Associated Production Evidence against Higgs Impostors and Anomalous Couplings

TL;DR

The paper investigates whether the 125 GeV particle X is the SM-like $J^P = 0^+$ Higgs or a non-SM impostor by studying the energy dependence of associated production with vector bosons ($V+X$) and vector-boson fusion (VBF). It formalizes HVV couplings, including minimal $0^+$, pseudoscalar $0^-$, graviton-like $2^+$, and dimension-six operators, and defines energy-growth observables $R_{AP}(X)$ and $R_{VBF}$. Using Tevatron V+X signals and LHC upper limits, it shows that the spin-2 hypothesis would predict too-large cross sections and is disfavored, while the data are compatible with a minimal $0^+$ scenario; comparable conclusions hold when examining $0^-$ and certain non-minimal couplings, with VBF data providing weaker but supportive constraints. The results bolster the interpretation of X as a $J^P = 0^+$ Higgs with SM-like couplings and highlight how future 14 TeV data could sharpen limits on non-minimal HVV interactions through energy-dependent observables.

Abstract

There is still no proof that the new particle $X$ recently discovered by the ATLAS and CMS Collaborations indeed has spin zero and positive parity, as confidently expected. We show here that the energy dependence of associated $W/Z + X$ production would be much less for a $J^P = 0^+$ boson with minimal couplings, such as the Higgs boson of the Standard Model, than for a spin-two particle with graviton-like couplings or a spin-zero boson with non-minimal couplings. The $W/Z + (X \to {\bar b}b)$ signal apparently observed by the CDF and D0 Collaborations can be used to predict the cross section for the same signal at the LHC that should be measured under the spin-two and different spin-zero hypotheses.
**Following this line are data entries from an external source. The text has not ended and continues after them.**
Relaxed structures: CdHg3ZnS5

In CdHg3ZnS5, every Cd atom was replaced by Mg, Sn or Pb. Each began in the structure of CdHg3ZnS5, and the atoms and the lattice relaxed within its symmetry.

CdHg3ZnS5 (R3m), relaxed in r2SCAN+rVV10 (our DFT code):
{"group": "R3m", "cell": {"a": 4.068, "c": 50.577}, "sites": [["Cd", "3a", 0, 0, 0.3971], ["Hg", "3a", 0, 0, 0.2016], ["Hg", "3a", 0, 0, 0.6041], ["Hg", "3a", 0, 0, 0.7994], ["S", "3a", 0, 0, 0.0459], ["S", "3a", 0, 0, 0.2515], ["S", "3a", 0, 0, 0.4469], ["S", "3a", 0, 0, 0.6542], ["S", "3a", 0, 0, 0.8492], ["Zn", "3a", 0, 0, 0.0001]]}

CdHg3ZnS5 (R3m), relaxed in MS1 (VASP):
{"group": "R3m", "cell": {"a": 4.113, "c": 50.785}, "sites": [["Cd", "3a", 0, 0, 0.6028], ["Hg", "3a", 0, 0, 0.2005], ["Hg", "3a", 0, 0, 0.3963], ["Hg", "3a", 0, 0, 0.7985], ["S", "3a", 0, 0, 0.1504], ["S", "3a", 0, 0, 0.3461], ["S", "3a", 0, 0, 0.5526], ["S", "3a", 0, 0, 0.7484], ["S", "3a", 0, 0, 0.9541], ["Zn", "3a", 0, 0, 0.0003]]}

CdHg3ZnS5 (R3m), relaxed in HSE12s+SOC (our DFT code):
{"group": "R3m", "cell": {"a": 4.094, "c": 50.431}, "sites": [["Cd", "3a", 0, 0, 0.3975], ["Hg", "3a", 0, 0, 0.2012], ["Hg", "3a", 0, 0, 0.6032], ["Hg", "3a", 0, 0, 0.7994], ["S", "3a", 0, 0, 0.0465], ["S", "3a", 0, 0, 0.2514], ["S", "3a", 0, 0, 0.4478], ["S", "3a", 0, 0, 0.6536], ["S", "3a", 0, 0, 0.8496], ["Zn", "3a", 0, 0, 0]]}

MgHg3ZnS5 (R3m), relaxed in PBEsol (our DFT code):
{"group": "R3m", "cell": {"a": 4.043, "c": 49.857}, "sites": [["Hg", "3a", 0, 0, 0.2019], ["Hg", "3a", 0, 0, 0.3957], ["Hg", "3a", 0, 0, 0.799], ["Mg", "3a", 0, 0, 0.6033], ["S", "3a", 0, 0, 0.1515], ["S", "3a", 0, 0, 0.345], ["S", "3a", 0, 0, 0.5544], ["S", "3a", 0, 0, 0.7485], ["S", "3a", 0, 0, 0.952], ["Zn", "3a", 0, 0, 0.9986]]}

MgHg3ZnS5 (R3m), relaxed in HSE06 (our DFT code):
{"group": "R3m", "cell": {"a": 4.077, "c": 50.181}, "sites": [["Hg", "3a", 0, 0, 0.2008], ["Hg", "3a", 0, 0, 0.604], ["Hg", "3a", 0, 0, 0.7979], ["Mg", "3a", 0, 0, 0.3968], ["S", "3a", 0, 0, 0.0485], ["S", "3a", 0, 0, 0.2515], ["S", "3a", 0, 0, 0.4455], ["S", "3a", 0, 0, 0.6548], ["S", "3a", 0, 0, 0.8485], ["Zn", "3a", 0, 0, 0.0017]]}

MgHg3ZnS5 (R3m), relaxed in HSE12s+SOC (our DFT code):
{"group": "R3m", "cell": {"a": 4.066, "c": 49.97}, "sites": [["Hg", "3a", 0, 0, 0.202], ["Hg", "3a", 0, 0, 0.3962], ["Hg", "3a", 0, 0, 0.7993], ["Mg", "3a", 0, 0, 0.603], ["S", "3a", 0, 0, 0.1514], ["S", "3a", 0, 0, 0.3454], ["S", "3a", 0, 0, 0.5541], ["S", "3a", 0, 0, 0.7486], ["S", "3a", 0, 0, 0.9515], ["Zn", "3a", 0, 0, 0.9985]]}

SnHg3ZnS5 (R3m), unstable to distortion according to a learned potential, relaxed in PBEsol (our DFT code):
{"group": "R3m", "cell": {"a": 4.063, "c": 53.017}, "sites": [["Hg", "3a", 0, 0, 0.1953], ["Hg", "3a", 0, 0, 0.3982], ["Hg", "3a", 0, 0, 0.797], ["S", "3a", 0, 0, 0.1472], ["S", "3a", 0, 0, 0.3496], ["S", "3a", 0, 0, 0.546], ["S", "3a", 0, 0, 0.7487], ["S", "3a", 0, 0, 0.961], ["Sn", "3a", 0, 0, 0.6016], ["Zn", "3a", 0, 0, 0.0055]]}

SnHg3ZnS5 (R3m), unstable to distortion according to a learned potential, relaxed in HSE06 (our DFT code):
{"group": "R3m", "cell": {"a": 4.106, "c": 53.548}, "sites": [["Hg", "3a", 0, 0, 0.1952], ["Hg", "3a", 0, 0, 0.3989], ["Hg", "3a", 0, 0, 0.7973], ["S", "3a", 0, 0, 0.1466], ["S", "3a", 0, 0, 0.3499], ["S", "3a", 0, 0, 0.5452], ["S", "3a", 0, 0, 0.7485], ["S", "3a", 0, 0, 0.9607], ["Sn", "3a", 0, 0, 0.602], ["Zn", "3a", 0, 0, 0.0058]]}

SnHg3ZnS5 (R3m), unstable to distortion according to a learned potential, relaxed in HSE12s+SOC (our DFT code):
{"group": "R3m", "cell": {"a": 4.093, "c": 53.394}, "sites": [["Hg", "3a", 0, 0, 0.195], ["Hg", "3a", 0, 0, 0.3991], ["Hg", "3a", 0, 0, 0.7973], ["S", "3a", 0, 0, 0.1464], ["S", "3a", 0, 0, 0.3502], ["S", "3a", 0, 0, 0.5447], ["S", "3a", 0, 0, 0.7485], ["S", "3a", 0, 0, 0.9607], ["Sn", "3a", 0, 0, 0.602], ["Zn", "3a", 0, 0, 0.006]]}

PbHg3ZnS5 (R3m), unstable to distortion according to a learned potential, relaxed in PBEsol (our DFT code):
{"group": "R3m", "cell": {"a": 4.085, "c": 53.037}, "sites": [["Hg", "3a", 0, 0, 0.2031], ["Hg", "3a", 0, 0, 0.6015], ["Hg", "3a", 0, 0, 0.8051], ["Pb", "3a", 0, 0, 0.3984], ["S", "3a", 0, 0, 0.0384], ["S", "3a", 0, 0, 0.2514], ["S", "3a", 0, 0, 0.4547], ["S", "3a", 0, 0, 0.6501], ["S", "3a", 0, 0, 0.8532], ["Zn", "3a", 0, 0, 0.994]]}

PbHg3ZnS5 (R3m), unstable to distortion according to a learned potential, relaxed in r2SCAN+rVV10 (our DFT code):
{"group": "R3m", "cell": {"a": 4.086, "c": 53.425}, "sites": [["Hg", "3a", 0, 0, 0.1947], ["Hg", "3a", 0, 0, 0.3983], ["Hg", "3a", 0, 0, 0.7967], ["Pb", "3a", 0, 0, 0.6017], ["S", "3a", 0, 0, 0.1467], ["S", "3a", 0, 0, 0.3499], ["S", "3a", 0, 0, 0.5455], ["S", "3a", 0, 0, 0.7486], ["S", "3a", 0, 0, 0.9619], ["Zn", "3a", 0, 0, 0.006]]}

PbHg3ZnS5 (R3m), unstable to distortion according to a learned potential, relaxed in MS1 (VASP):
{"group": "R3m", "cell": {"a": 4.137, "c": 53.568}, "sites": [["Hg", "3a", 0, 0, 0.1951], ["Hg", "3a", 0, 0, 0.3988], ["Hg", "3a", 0, 0, 0.7972], ["Pb", "3a", 0, 0, 0.6017], ["S", "3a", 0, 0, 0.1466], ["S", "3a", 0, 0, 0.3499], ["S", "3a", 0, 0, 0.5449], ["S", "3a", 0, 0, 0.7485], ["S", "3a", 0, 0, 0.9613], ["Zn", "3a", 0, 0, 0.0059]]}

PbHg3ZnS5 (R3m), unstable to distortion according to a learned potential, relaxed in HSE06 (our DFT code):
{"group": "R3m", "cell": {"a": 4.128, "c": 53.503}, "sites": [["Hg", "3a", 0, 0, 0.2028], ["Hg", "3a", 0, 0, 0.601], ["Hg", "3a", 0, 0, 0.8051], ["Pb", "3a", 0, 0, 0.3982], ["S", "3a", 0, 0, 0.0387], ["S", "3a", 0, 0, 0.2515], ["S", "3a", 0, 0, 0.4552], ["S", "3a", 0, 0, 0.6498], ["S", "3a", 0, 0, 0.8536], ["Zn", "3a", 0, 0, 0.994]]}

PbHg3ZnS5 (R3m), unstable to distortion according to a learned potential, relaxed in HSE12s+SOC (our DFT code):
{"group": "R3m", "cell": {"a": 4.112, "c": 53.362}, "sites": [["Hg", "3a", 0, 0, 0.1947], ["Hg", "3a", 0, 0, 0.3993], ["Hg", "3a", 0, 0, 0.7973], ["Pb", "3a", 0, 0, 0.6018], ["S", "3a", 0, 0, 0.1462], ["S", "3a", 0, 0, 0.3504], ["S", "3a", 0, 0, 0.5443], ["S", "3a", 0, 0, 0.7485], ["S", "3a", 0, 0, 0.9613], ["Zn", "3a", 0, 0, 0.0063]]}

PbHg3ZnS5 (R3m), held on the lattice of CdHg3ZnS5, relaxed in r2SCAN (our DFT code):
{"group": "R3m", "cell": {"a": 4.094, "c": 50.742}, "sites": [["Hg", "3a", 0, 0, 0.1956], ["Hg", "3a", 0, 0, 0.3991], ["Hg", "3a", 0, 0, 0.7978], ["Pb", "3a", 0, 0, 0.6014], ["S", "3a", 0, 0, 0.1461], ["S", "3a", 0, 0, 0.3491], ["S", "3a", 0, 0, 0.5445], ["S", "3a", 0, 0, 0.748], ["S", "3a", 0, 0, 0.9614], ["Zn", "3a", 0, 0, 0.0069]]}

PbHg3ZnS5 (R3m), held on the lattice of CdHg3ZnS5, relaxed in PBEsol (our DFT code):
{"group": "R3m", "cell": {"a": 4.064, "c": 50.233}, "sites": [["Hg", "3a", 0, 0, 0.2022], ["Hg", "3a", 0, 0, 0.601], ["Hg", "3a", 0, 0, 0.8042], ["Pb", "3a", 0, 0, 0.3988], ["S", "3a", 0, 0, 0.0386], ["S", "3a", 0, 0, 0.252], ["S", "3a", 0, 0, 0.4555], ["S", "3a", 0, 0, 0.651], ["S", "3a", 0, 0, 0.8538], ["Zn", "3a", 0, 0, 0.9929]]}

PbHg3ZnS5 (R3m), held on the lattice of CdHg3ZnS5, relaxed in HSE06 (our DFT code):
{"group": "R3m", "cell": {"a": 4.106, "c": 50.623}, "sites": [["Hg", "3a", 0, 0, 0.202], ["Hg", "3a", 0, 0, 0.6005], ["Hg", "3a", 0, 0, 0.8043], ["Pb", "3a", 0, 0, 0.3986], ["S", "3a", 0, 0, 0.039], ["S", "3a", 0, 0, 0.252], ["S", "3a", 0, 0, 0.4558], ["S", "3a", 0, 0, 0.6506], ["S", "3a", 0, 0, 0.8541], ["Zn", "3a", 0, 0, 0.9931]]}

PbHg3ZnS5 (R3m), held on the lattice of CdHg3ZnS5, relaxed in HSE12s+SOC (our DFT code):
{"group": "R3m", "cell": {"a": 4.095, "c": 50.417}, "sites": [["Hg", "3a", 0, 0, 0.2019], ["Hg", "3a", 0, 0, 0.6002], ["Hg", "3a", 0, 0, 0.8043], ["Pb", "3a", 0, 0, 0.3987], ["S", "3a", 0, 0, 0.0391], ["S", "3a", 0, 0, 0.252], ["S", "3a", 0, 0, 0.4562], ["S", "3a", 0, 0, 0.6504], ["S", "3a", 0, 0, 0.8542], ["Zn", "3a", 0, 0, 0.9929]]}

The spin-two prediction exceeds by an order of magnitude the upper limits established by the ATLAS and CMS Collaborations, which are consistent with the minimal $0^+$ prediction, thereby providing {\it secunda facie} evidence against spin-two Higgs impostors. Similar analyses of energy dependences provide evidence against $0^-$ impostors, non-minimal scalar boson couplings, including the best LHC limits on dimension-six operators. Comparing the LHC vector boson fusion cross sections at 7 and 8 TeV in the centre of mass provides additional but weaker evidence in favour of the identification of the $X$ particle as a $J^P = 0^+$ boson with minimal couplings.

Figures (6)

• Figure 1: The energy dependences of (left) the associated production cross sections for $W^\pm + X$ (red line) and $Z^0 + X$ (black line) and (right) the 0-, 1- and 2-lepton signals (blue, red and black lines, respectively) after experimental cuts at different LHC energies relative to the corresponding signals at the TeVatron, as expressed via the double ratio ${\cal R}\; \equiv \; \left(\frac{\sigma^\text{Spin~2}_\text{LHC~8}}{\sigma^\text{Spin~2}_\text{TeVatron}} \right) / \left(\frac{\sigma^{0^+}_\text{LHC~8}}{\sigma^{0^+}_\text{TeVatron}} \right)$.
• Figure 2: The energy dependence of the cross section at the LHC relative to the cross section at the TeVatron for production of $X$ in association with a $Z$ boson decaying via the 2-lepton channel, under different hypotheses for the $X$ particle: $0^+$ with minimal coupling (black), $0^+$ with $\epsilon_{W}=1$ (blue), $0^+$ with $\epsilon_{WW}=1$ (blue-dashed), $2^+$ (red) and $0^-$ (green).
• Figure 3: The likelihood for the ratio ${\cal R}_\text{data} = \mu_\text{LHC~8}/\mu_\text{TeVatron}$ extracted from the experimental data at 8 TeV (blue) and 7 TeV (green). The most conservative spin-two expectations ${\cal R}_\text{Spin~2} = 5.9$ and $7.4$ for 7 and 8 TeV, respectively, are excluded, and the $0^-$ expectations ${\cal R}_{0^-} = 1.48$ and $1.56$ for 7 and 8 TeV, respectively, are highly disfavoured, whereas the $0^+$ expectation ${\cal R}_{0^+} = 1$ is quite consistent with the data.
• Figure 4: The effect of non-minimal couplings in the double ratio ${\cal R}$. We show the effect of $\epsilon_{W}$ (left) and $\epsilon_{B}$ (right) in $\Re$, with the bands of 1(2)$\sigma$ in green (yellow).
• Figure 5: The energy dependence of the double ratio of cross sections for VBF production of $X$, ${\cal R}_{VBF} \; \equiv \; \left(\frac{\sigma^{J^P}_{VBF}(E_\text{CM})}{\sigma^{J^P}_{VBF}(\text{8~TeV})} \right) / \left(\frac{\sigma^{0^+}_{VBF}(E_\text{CM})}{\sigma^{0^+}_{VBF}(8~TeV)} \right)$ for $J^P = 2^+$ (black) and $0^-$ (red).